* _Action item_
Copy out the first line of the listing and every line after it, exactly, until you have copied the line containing "GGA-PBEsol gives trigonal".

******************************

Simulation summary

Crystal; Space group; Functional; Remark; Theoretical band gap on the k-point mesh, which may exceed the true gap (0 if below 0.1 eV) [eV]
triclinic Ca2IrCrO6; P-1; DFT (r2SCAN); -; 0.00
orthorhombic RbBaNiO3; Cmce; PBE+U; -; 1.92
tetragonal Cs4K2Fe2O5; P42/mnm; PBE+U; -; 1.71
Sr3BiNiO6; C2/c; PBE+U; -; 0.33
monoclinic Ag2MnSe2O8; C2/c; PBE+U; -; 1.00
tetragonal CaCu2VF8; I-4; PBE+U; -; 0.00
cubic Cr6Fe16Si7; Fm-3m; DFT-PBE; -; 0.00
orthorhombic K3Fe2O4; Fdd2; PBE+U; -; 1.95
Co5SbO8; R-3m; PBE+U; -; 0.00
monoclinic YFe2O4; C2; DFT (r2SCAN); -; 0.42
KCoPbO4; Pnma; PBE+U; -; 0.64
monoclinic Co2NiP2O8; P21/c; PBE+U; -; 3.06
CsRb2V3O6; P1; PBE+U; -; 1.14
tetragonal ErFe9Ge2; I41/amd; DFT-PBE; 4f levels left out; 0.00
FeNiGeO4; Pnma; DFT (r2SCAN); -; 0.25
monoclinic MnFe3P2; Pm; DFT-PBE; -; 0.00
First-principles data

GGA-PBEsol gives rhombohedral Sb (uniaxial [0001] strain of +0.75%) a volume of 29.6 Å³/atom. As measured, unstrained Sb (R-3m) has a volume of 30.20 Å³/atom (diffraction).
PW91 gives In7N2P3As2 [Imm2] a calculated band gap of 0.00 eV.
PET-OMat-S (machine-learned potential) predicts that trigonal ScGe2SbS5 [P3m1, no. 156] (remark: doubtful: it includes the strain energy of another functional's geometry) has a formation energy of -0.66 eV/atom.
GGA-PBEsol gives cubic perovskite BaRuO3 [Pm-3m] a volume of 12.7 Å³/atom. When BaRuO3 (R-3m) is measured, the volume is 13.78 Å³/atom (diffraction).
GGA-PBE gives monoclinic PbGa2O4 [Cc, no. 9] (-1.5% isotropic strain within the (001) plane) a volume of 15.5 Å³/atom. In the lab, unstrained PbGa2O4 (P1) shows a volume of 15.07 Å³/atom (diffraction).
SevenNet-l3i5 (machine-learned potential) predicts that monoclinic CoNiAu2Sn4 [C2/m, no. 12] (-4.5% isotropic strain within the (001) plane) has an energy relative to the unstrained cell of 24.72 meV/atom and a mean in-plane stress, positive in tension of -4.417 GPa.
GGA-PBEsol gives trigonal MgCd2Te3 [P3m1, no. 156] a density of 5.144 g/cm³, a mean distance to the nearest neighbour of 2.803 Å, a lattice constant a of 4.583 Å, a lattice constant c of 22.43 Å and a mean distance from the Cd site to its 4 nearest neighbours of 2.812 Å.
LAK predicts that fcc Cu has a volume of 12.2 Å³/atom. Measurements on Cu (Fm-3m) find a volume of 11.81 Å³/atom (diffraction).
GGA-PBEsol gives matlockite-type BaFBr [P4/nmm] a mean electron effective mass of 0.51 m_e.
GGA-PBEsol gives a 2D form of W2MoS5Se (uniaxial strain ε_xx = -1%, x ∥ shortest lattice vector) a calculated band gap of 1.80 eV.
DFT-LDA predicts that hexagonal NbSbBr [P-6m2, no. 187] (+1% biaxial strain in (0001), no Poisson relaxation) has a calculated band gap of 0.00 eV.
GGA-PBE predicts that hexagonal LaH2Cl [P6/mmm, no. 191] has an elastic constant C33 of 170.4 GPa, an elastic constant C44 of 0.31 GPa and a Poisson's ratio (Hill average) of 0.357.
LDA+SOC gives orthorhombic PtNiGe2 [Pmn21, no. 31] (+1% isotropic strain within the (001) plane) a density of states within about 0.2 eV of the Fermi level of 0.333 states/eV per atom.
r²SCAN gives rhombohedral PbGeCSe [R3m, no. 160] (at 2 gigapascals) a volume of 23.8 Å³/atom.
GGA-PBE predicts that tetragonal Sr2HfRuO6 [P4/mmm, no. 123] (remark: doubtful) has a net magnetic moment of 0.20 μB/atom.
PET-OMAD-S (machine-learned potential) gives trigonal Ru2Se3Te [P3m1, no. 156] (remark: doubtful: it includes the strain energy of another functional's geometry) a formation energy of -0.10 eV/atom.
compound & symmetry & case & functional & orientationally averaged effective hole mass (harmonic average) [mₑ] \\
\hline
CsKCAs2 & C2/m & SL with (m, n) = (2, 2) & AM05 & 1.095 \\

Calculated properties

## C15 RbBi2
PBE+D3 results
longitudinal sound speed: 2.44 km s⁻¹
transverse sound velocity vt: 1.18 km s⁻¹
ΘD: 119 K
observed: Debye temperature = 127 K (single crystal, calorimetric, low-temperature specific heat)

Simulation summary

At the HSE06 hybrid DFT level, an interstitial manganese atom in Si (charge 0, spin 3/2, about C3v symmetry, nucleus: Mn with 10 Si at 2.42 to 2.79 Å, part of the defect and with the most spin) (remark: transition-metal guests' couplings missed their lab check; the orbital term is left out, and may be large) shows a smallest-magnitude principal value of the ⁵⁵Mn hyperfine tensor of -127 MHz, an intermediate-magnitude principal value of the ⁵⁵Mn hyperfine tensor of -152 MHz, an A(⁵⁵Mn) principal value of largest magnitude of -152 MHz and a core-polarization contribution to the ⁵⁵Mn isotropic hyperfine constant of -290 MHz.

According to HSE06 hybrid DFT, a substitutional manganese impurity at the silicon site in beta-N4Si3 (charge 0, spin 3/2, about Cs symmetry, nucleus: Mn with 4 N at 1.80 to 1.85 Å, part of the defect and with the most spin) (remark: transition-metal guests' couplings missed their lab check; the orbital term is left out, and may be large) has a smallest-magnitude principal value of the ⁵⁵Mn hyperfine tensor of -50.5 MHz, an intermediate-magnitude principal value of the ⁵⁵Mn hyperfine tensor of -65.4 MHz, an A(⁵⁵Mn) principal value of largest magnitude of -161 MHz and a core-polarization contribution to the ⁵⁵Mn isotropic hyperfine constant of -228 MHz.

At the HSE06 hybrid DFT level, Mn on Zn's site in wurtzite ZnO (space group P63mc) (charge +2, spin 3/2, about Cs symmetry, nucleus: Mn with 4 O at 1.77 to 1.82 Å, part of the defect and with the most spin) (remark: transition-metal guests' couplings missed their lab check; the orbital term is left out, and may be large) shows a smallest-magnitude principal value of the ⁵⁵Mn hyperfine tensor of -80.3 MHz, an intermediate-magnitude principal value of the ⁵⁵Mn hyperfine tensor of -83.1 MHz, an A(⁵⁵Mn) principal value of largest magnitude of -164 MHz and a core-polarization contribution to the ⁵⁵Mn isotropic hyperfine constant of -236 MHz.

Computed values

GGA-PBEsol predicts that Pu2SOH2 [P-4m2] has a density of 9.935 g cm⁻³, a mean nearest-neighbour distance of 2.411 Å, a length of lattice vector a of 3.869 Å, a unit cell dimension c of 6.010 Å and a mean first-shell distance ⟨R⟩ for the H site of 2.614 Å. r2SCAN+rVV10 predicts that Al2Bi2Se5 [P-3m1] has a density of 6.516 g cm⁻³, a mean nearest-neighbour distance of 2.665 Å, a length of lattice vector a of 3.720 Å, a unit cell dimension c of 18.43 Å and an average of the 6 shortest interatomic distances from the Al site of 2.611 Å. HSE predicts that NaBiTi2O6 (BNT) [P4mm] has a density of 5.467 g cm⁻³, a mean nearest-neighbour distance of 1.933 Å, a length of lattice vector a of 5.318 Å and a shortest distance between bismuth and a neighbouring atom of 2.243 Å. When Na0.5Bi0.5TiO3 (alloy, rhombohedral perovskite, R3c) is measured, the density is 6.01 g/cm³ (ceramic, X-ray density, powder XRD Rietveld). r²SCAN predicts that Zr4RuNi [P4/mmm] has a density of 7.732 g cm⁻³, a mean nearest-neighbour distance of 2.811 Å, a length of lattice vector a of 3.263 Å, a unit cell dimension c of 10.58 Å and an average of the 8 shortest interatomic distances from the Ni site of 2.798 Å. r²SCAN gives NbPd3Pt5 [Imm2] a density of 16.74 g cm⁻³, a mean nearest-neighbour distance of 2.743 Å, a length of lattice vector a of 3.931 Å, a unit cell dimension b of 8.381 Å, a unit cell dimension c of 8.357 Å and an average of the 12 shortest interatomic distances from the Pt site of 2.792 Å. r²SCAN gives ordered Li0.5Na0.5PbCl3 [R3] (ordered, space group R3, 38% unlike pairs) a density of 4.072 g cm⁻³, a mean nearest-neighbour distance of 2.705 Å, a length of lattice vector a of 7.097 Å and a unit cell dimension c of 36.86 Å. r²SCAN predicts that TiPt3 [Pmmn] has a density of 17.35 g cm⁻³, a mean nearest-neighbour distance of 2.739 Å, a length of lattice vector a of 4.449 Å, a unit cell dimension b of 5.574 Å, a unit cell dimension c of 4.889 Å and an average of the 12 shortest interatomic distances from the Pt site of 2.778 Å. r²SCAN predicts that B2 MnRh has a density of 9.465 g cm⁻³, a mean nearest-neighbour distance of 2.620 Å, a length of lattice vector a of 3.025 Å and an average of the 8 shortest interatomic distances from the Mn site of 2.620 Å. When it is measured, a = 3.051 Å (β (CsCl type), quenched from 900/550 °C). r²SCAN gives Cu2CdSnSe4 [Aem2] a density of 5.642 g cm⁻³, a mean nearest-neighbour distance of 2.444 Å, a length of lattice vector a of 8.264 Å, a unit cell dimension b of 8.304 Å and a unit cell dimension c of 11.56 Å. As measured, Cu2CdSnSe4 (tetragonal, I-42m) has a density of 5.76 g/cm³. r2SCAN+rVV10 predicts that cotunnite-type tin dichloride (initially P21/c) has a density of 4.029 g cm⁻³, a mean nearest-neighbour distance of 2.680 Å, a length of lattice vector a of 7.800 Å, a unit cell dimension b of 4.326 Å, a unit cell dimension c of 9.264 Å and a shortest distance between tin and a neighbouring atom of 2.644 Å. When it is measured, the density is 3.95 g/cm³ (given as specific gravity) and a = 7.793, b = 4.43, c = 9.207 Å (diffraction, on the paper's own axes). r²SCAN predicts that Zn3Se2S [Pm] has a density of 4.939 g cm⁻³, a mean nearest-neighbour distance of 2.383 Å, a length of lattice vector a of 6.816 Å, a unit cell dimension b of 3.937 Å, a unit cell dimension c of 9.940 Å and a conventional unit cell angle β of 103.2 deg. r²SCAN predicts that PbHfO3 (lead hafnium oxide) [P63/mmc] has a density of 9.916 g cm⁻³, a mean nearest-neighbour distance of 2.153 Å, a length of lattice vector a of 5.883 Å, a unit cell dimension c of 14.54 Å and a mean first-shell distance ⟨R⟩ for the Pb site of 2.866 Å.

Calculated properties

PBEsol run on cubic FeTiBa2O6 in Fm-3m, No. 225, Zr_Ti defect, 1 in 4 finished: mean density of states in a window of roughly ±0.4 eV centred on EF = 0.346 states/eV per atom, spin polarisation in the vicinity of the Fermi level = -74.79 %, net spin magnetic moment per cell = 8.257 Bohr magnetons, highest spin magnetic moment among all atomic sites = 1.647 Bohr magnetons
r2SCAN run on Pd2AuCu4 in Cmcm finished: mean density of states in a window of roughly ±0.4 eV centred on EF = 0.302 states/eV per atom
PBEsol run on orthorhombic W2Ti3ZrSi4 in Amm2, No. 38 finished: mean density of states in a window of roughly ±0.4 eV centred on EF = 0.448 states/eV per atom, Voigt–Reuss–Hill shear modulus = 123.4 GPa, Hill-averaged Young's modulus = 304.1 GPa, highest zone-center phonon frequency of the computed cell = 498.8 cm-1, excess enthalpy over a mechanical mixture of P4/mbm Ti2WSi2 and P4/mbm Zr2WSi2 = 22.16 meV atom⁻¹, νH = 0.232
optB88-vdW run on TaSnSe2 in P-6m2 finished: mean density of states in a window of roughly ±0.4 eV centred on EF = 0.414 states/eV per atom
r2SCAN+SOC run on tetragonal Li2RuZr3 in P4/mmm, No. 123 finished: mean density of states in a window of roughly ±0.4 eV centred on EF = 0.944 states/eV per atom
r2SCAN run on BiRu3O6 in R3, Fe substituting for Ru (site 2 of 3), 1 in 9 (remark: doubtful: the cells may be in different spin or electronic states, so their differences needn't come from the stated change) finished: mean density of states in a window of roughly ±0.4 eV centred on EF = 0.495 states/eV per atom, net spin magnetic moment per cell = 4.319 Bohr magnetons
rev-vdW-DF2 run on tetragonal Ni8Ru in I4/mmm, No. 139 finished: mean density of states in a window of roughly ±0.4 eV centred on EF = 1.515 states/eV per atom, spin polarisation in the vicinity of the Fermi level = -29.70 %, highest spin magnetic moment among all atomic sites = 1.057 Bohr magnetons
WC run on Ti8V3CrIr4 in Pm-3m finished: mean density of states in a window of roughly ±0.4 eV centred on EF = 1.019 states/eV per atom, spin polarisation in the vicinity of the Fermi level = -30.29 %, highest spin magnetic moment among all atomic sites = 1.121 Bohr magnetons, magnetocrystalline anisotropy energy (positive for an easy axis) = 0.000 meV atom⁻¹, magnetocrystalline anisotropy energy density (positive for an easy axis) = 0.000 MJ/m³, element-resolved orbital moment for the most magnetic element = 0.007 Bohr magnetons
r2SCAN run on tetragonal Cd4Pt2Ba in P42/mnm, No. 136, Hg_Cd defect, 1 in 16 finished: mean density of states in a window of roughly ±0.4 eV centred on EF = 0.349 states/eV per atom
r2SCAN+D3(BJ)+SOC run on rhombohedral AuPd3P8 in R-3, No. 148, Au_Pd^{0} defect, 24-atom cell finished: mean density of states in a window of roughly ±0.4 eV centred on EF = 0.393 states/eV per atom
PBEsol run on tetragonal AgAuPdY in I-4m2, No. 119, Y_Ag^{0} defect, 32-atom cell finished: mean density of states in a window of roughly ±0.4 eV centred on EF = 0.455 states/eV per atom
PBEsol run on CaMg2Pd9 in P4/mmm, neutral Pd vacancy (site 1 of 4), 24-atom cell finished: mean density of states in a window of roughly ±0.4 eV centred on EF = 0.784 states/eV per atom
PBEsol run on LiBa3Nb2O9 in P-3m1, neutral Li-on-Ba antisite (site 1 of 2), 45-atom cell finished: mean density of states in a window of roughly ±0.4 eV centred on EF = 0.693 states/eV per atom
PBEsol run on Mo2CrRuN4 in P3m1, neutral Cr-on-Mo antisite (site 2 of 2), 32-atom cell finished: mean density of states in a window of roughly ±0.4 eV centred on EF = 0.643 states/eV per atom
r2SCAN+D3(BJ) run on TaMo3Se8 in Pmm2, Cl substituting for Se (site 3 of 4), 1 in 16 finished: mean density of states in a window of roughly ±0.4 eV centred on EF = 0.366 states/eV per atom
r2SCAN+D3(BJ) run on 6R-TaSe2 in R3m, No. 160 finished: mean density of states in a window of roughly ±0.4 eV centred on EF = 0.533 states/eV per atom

******************************

* _The answer_
Simulation summary

Crystal; Space group; Functional; Remark; Theoretical band gap on the k-point mesh, which may exceed the true gap (0 if below 0.1 eV) [eV]
triclinic Ca2IrCrO6; P-1; DFT (r2SCAN); -; 0.00
orthorhombic RbBaNiO3; Cmce; PBE+U; -; 1.92
tetragonal Cs4K2Fe2O5; P42/mnm; PBE+U; -; 1.71
Sr3BiNiO6; C2/c; PBE+U; -; 0.33
monoclinic Ag2MnSe2O8; C2/c; PBE+U; -; 1.00
tetragonal CaCu2VF8; I-4; PBE+U; -; 0.00
cubic Cr6Fe16Si7; Fm-3m; DFT-PBE; -; 0.00
orthorhombic K3Fe2O4; Fdd2; PBE+U; -; 1.95
Co5SbO8; R-3m; PBE+U; -; 0.00
monoclinic YFe2O4; C2; DFT (r2SCAN); -; 0.42
KCoPbO4; Pnma; PBE+U; -; 0.64
monoclinic Co2NiP2O8; P21/c; PBE+U; -; 3.06
CsRb2V3O6; P1; PBE+U; -; 1.14
tetragonal ErFe9Ge2; I41/amd; DFT-PBE; 4f levels left out; 0.00
FeNiGeO4; Pnma; DFT (r2SCAN); -; 0.25
monoclinic MnFe3P2; Pm; DFT-PBE; -; 0.00
First-principles data

GGA-PBEsol gives rhombohedral Sb (uniaxial [0001] strain of +0.75%) a volume of 29.6 Å³/atom. As measured, unstrained Sb (R-3m) has a volume of 30.20 Å³/atom (diffraction).
PW91 gives In7N2P3As2 [Imm2] a calculated band gap of 0.00 eV.
PET-OMat-S (machine-learned potential) predicts that trigonal ScGe2SbS5 [P3m1, no. 156] (remark: doubtful: it includes the strain energy of another functional's geometry) has a formation energy of -0.66 eV/atom.
GGA-PBEsol gives cubic perovskite BaRuO3 [Pm-3m] a volume of 12.7 Å³/atom. When BaRuO3 (R-3m) is measured, the volume is 13.78 Å³/atom (diffraction).
GGA-PBE gives monoclinic PbGa2O4 [Cc, no. 9] (-1.5% isotropic strain within the (001) plane) a volume of 15.5 Å³/atom. In the lab, unstrained PbGa2O4 (P1) shows a volume of 15.07 Å³/atom (diffraction).
SevenNet-l3i5 (machine-learned potential) predicts that monoclinic CoNiAu2Sn4 [C2/m, no. 12] (-4.5% isotropic strain within the (001) plane) has an energy relative to the unstrained cell of 24.72 meV/atom and a mean in-plane stress, positive in tension of -4.417 GPa.
GGA-PBEsol gives trigonal MgCd2Te3 [P3m1, no. 156] a density of 5.144 g/cm³, a mean distance to the nearest neighbour of 2.803 Å, a lattice constant a of 4.583 Å, a lattice constant c of 22.43 Å and a mean distance from the Cd site to its 4 nearest neighbours of 2.812 Å.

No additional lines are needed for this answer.